This question seems basic but I couldn't find an answer :
Let $a_n$ be a decreasing sequence of positive real numbers such that the sum $$\sum_{i=1}^{\infty} a_i$$ converges to $a$ . Then is it true that there is some $b$ with $0<b<a$ such that for every subsequence $b_n$ of $a_n$ the sum $$\sum_{i=1}^{\infty} b_i$$ doesn't converges to $b$ ?
I thought about it a little and I think the answer is yes but I couldn't find a proof .
My approach
Choose the terms of the sequence $b_n$ in a greedy way :
If you have already chosen $b_1,b_2,\ldots b_{n-1}$ then choose $b_n$ the largest number such that $$\sum_{i=1}^{n} b_i< b$$ Then I think that at some point even if you'll choose all the numbers remaining in $a_n$ you won't make it to the number $b$ .

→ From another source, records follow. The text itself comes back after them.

Relaxed structures: Fm-3m SrS(100) on Pnma ThS2(100)

2 cells of SrS(100) on 1 of ThS2(100), with [011] along [010]; the film is strained by +1.2% and +0.6% in the plane and −0.1% along its normal. The learned potential PET-MAD placed the film on the substrate, for up to three pairs of terminations. DFT then relaxed up to 6 Å on each side of the interface, with the rest of the substrate held and the rest of the film rigid, and the same atoms of each slab alone.

The interface (40 S, 12 Sr and 14 Th atoms), relaxed in r2SCAN+rVV10:
66
Lattice="4.2853 0 0 0 8.6242 0 0 0 56" pbc="T T F"
S 1.071 6.883 6.596
S 3.212 4.222 7.121
Th 3.212 7.221 8.193
Th 1.069 3.412 8.528
S 1.073 0.678 8.787
S 1.069 5.776 9.968
S 3.212 2.836 10.474
S 3.215 8.03 11.027
Th 1.072 1.033 11.853
Th 3.214 5.377 12.021
S 1.071 3.708 12.717
S 1.071 7.197 13.524
S 3.214 1.428 13.943
S 3.214 4.916 14.749
Th 1.071 3.29 15.545
Th 3.214 7.602 15.556
S 1.071 0.604 16.352
S 1.071 5.74 17.159
S 3.214 2.884 17.577
S 3.214 8.02 18.384
Th 1.071 1.022 19.179
Th 3.214 5.334 19.191
S 1.071 3.708 19.986
S 1.071 7.197 20.793
S 3.214 1.428 21.212
S 3.214 4.916 22.019
Th 1.071 3.29 22.814
Th 3.214 7.602 22.826
S 1.071 0.604 23.621
S 1.071 5.74 24.428
S 3.214 2.884 24.846
S 3.214 8.02 25.653
Th 1.071 1.051 26.385
Th 3.214 5.334 26.524
S 1.072 3.716 27.343
S 1.072 7.19 27.95
S 3.214 1.449 28.447
S 3.215 5.006 29.501
Th 3.214 7.698 29.882
Th 1.073 2.983 30.189
S 1.072 0.134 31.169
S 3.216 2.838 31.798
S 1.079 6.775 34.268
Sr 3.222 0.407 34.379
S 1.078 2.491 34.545
Sr 3.221 4.615 34.451
S 3.222 0.33 37.37
Sr 1.079 2.499 37.43
S 3.222 4.676 37.404
Sr 1.079 6.819 37.355
Sr 3.222 0.349 40.394
S 1.079 2.505 40.394
Sr 3.222 4.661 40.394
S 1.079 6.817 40.394
S 3.222 0.349 43.404
Sr 1.079 2.505 43.404
S 3.222 4.661 43.404
Sr 1.079 6.817 43.404
Sr 3.227 0.353 46.417
S 1.082 2.509 46.402
Sr 3.227 4.665 46.417
S 1.082 6.821 46.402
Sr 1.083 2.507 49.347
Sr 1.083 6.819 49.347
S 3.225 0.352 49.393
S 3.225 4.664 49.393

The strained slab of Fm-3m SrS(100) alone (12 S and 12 Sr atoms), relaxed in r2SCAN+rVV10:
24
Lattice="4.2853 0 0 0 8.6242 0 0 0 28" pbc="T T F"
S 1.083 2.544 6.507
S 1.083 6.856 6.507
Sr 3.226 0.387 6.552
Sr 3.226 4.699 6.552
S 3.222 0.389 9.496
Sr 1.08 2.543 9.48
S 3.222 4.701 9.496
Sr 1.08 6.856 9.48
Sr 3.222 0.386 12.494
S 1.079 2.542 12.494
Sr 3.222 4.698 12.494
S 1.079 6.854 12.494
S 3.222 0.386 15.504
Sr 1.079 2.542 15.504
S 3.222 4.698 15.504
Sr 1.079 6.854 15.504
Sr 3.227 0.39 18.517
S 1.082 2.546 18.502
Sr 3.227 4.702 18.517
S 1.082 6.858 18.502
Sr 1.083 2.544 21.447
Sr 1.083 6.856 21.447
S 3.225 0.389 21.493
S 3.225 4.701 21.493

This is true for a 'fast' decreasing sequence like $\frac{1}{n^2}$ :
$$1+\frac{1}{2^2}+\frac{1}{3^2}+\ldots=\frac{\pi^2}{6}$$
Let's take $b=0.9$ . It's obvious that you can't choose $1$ and all the other terms together have a sum of $\frac{\pi^2}{6}-1<0.9$ so $b=0.9$ won't work .
This can be generalized for all sequences with $a_1 > a-a_1 $ .
This is all I found . Thanks for your help with this question.